WHAT TO WORK ON:
List the three advantages of carbon cloth that are numbered (1) to (3) in the electrodeposition text.
*** EXCERPT PROVIDED Section Begins ***
Compared with the above methods, electrodeposition is a rapid, simple, and low-cost method without high-temperature treatment to fabricate the nano-composites (Lv et al., 2011; Liu T. et al., 2015). Currently, carbon cloth (CC) has been considered to be an ideal candidate for supporting materials by electrodeposition, owing to the following three advantages: (1) CC has abundant functional group, which can fasten the nanoparticles on its surface; (2) CC has excellent mechanical property, admirable resistance to the acid/alkali and environmental friendliness; (3) CC has superior electrical conductivity, which can control the morphology and the loading amount of nanoparticles during the synthesis. An et al. (2016) fabricated the honeycomb-shaped porous NiCo2O4 on electro-etched CC with strong adhesion by electrodeposition. The composites as a bind-free electrode display fast kinetics and superior electrochemical behavior controlled by the surface reaction. Fan et al. (2016) reported a highly flexible electrode synthesized by a facile in-situ electrodeposition of MnO2 and polypyrrole on CC. The composite showed superior electrochemical performance.

In this work, a nanocomposite was synthesized by electrodepositing Mg(OH)2 nanoparticles onto carbon cloth. Adsorption performance of the nano-Mg(OH)2@CC composite to Eu(III), a typical species of REE, was investigated via batch adsorption experiments. The properties of nano-Mg(OH)2@CC nanocomposites before and after adsorption were characterized by X-ray diffraction (XRD), scanning electron microscope (SEM), energy dispersive spectroscopy (EDS), and inductively coupled plasma(ICP). Furthermore, fixed-bed adsorption experiments were conducted to assess the enrichment of Eu(III) and the recovery of nano-Mg(OH)2@CC for the treatment of effluent containing the Eu(III).

Experimental Section

Reagents and Materials

All solutions were prepared using deionized water. Europium chloride hexahydrate (EuCl3·6H2O) was obtained from Aladdin (China). Magnesium sulfate (MgSO4·7H2O), magnesium nitrate [Mg(NO3)2·6H2O] and sodium hydroxide (NaOH) were obtained from Sinopharm Chemical Reagent Co. Ltd. (Shanghai, China). All of the chemicals were analytical grade and used without further purification. Carbon cloth was obtained from PHYCHEMi Co. Ltd. (Taiwan, China).
*** EXCERPT PROVIDED Section Ends ***
*** PROVIDED DATA Section Begins ***
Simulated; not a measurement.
{"formula": "FeZn5", "space_group": "Cm", "property": "magnetocrystalline anisotropy and orbital moments", "method": {"name": "r²SCAN with spin–orbit coupling, by second variation with a local stand-in for r²SCAN's exchange–correlation kernel in the spins' response", "program": "dft", "known_error": "On 20 ferromagnetic metals in our tests, given their measured structures and orders, it had the measured easy direction for 15 and the anisotropy constant within a factor of two for 10, but another order can reverse its sign."}, "notes": ["These values belong to the calculated collinear order, which may well not be the real one, and another order would have others.", "Orbital moments are means over a site's atoms, within atomic spheres, in second variation, and positive where parallel to the atom's spin.", "The anisotropy field is 2K/M, the magnetic hardness is √(K/μ₀M²), and the bound on the energy product is for a coercivity as large as that field.", "The finest k-mesh has 3,840 points, with 57 empty bands and a smearing of 0.1 eV.", "The anisotropy is for 0 K, and includes the dipolar energy. We haven't tested the orbital moments against measurements.", "An element's sites are numbered as they come in the structure.", "The remaining notes are on the crystal's structure and ground state.", "r²SCAN puts the magnetic metals Cr, Fe and Co too low in energy beside many of their compounds, so one that has been made can seem unstable, most of all where that element is among its competing phases.", "r²SCAN can give a metal moments that are too large, or that the real one lacks, and can choose the wrong order."], "caution": "The crystal's structure or ground state is in some doubt; see the notes after the results.", "structure": {"cell": {"a": 9.84, "b": 2.647, "c": 6.407, "beta": 103.81}, "sites": [["Fe", "2a", 0, 0, 0], ["Zn", "2a", 0.0589, 0, 0.6326], ["Zn", "2a", 0.3363, 0, 0.6748], ["Zn", "2a", 0.3967, 0, 0.2786], ["Zn", "2a", 0.6668, 0, 0.3383], ["Zn", "2a", 0.7267, 0, 0.9596]], "relaxed_in": "r²SCAN", "starting_structure": "a calculated one from the Alexandria database"}, "values": {"anisotropy_constant_MJ_per_m3": 0.26, "anisotropy_energy_meV_per_magnetic_atom": 0.13, "easy_axis": "b", "hard_axis": "[1 0 0.88]", "direction_is_clear_of_the_k_point_error": true, "anisotropy_field_T": 1.9, "magnetic_hardness_parameter": 1.7, "bound_on_the_energy_product_kJ_per_m3": 22, "spin_magnetisation_T": 0.33, "orbital_moments_μB": {"spins along b": {"Fe": 0.061}, "spins along [1 0 −4]": {"Fe": 0.049}}}, "ground_state": {"method": "r²SCAN", "program": "dft", "energy_above_hull_meV_per_atom": 31, "magnetic_order": "ferromagnetic", "kind_of_order_is_decided_in_this_method": false}, "notes_on_the_results": {"notes": ["Spin–orbit coupling is added to the collinear state by second variation. In r²SCAN the spin moments within atomic spheres are Fe 2.61, Zn3 −0.03, Zn5 −0.05 μB.", "The easiest direction is b. Spins along [1 0 −4] cost 0.130 meV per magnetic atom more, and along [1 0 0.88], the hardest, 0.175. The barrier between the first two is K = 0.257 MJ/m³, to within about 0.051 from the k-points and their smearing.", "In meV per magnetic atom, the energy along [1 0 −4] less that along b is made of +0.056 from spin–orbit coupling in second variation and +0.074 from the dipolar fields of every atom's moment (without a sample's shape). Half the change in each element's spin–orbit energy is Fe +0.090, Zn −0.029. That splits what two elements cause together equally between them, and would add up to the first part if second order were exact.", "The remaining notes are on the crystal's structure and ground state.", "Another structure of this formula, one from Alexandria in space group Cmmm, lies 16 meV per atom below the crystal.", "The magnetic order is undecided, since the lowest states are too close to rank with confidence."]}, "run_times": {"this_property": ["r²SCAN single point with force-theorem magnetic anisotropy, 2 runs (6 atoms, 480 k-points, spin-polarised): 90 s and 2.1 min (3,840-point k-mesh for the non-self-consistent bands) on 16 vCPUs.", "pymatgen, Ewald sums of magnetic dipoles: 1 s on 4 vCPUs (AMD EPYC).", "Together these used 57 vCPU-minutes."]}}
*** PROVIDED DATA Section Ends ***
COMPLETED TASK:
(1) CC has abundant functional group, which can fasten the nanoparticles on its surface.
(2) CC has excellent mechanical property, admirable resistance to the acid/alkali and environmental friendliness.
(3) CC has superior electrical conductivity, which can control the morphology and the loading amount of nanoparticles during the synthesis.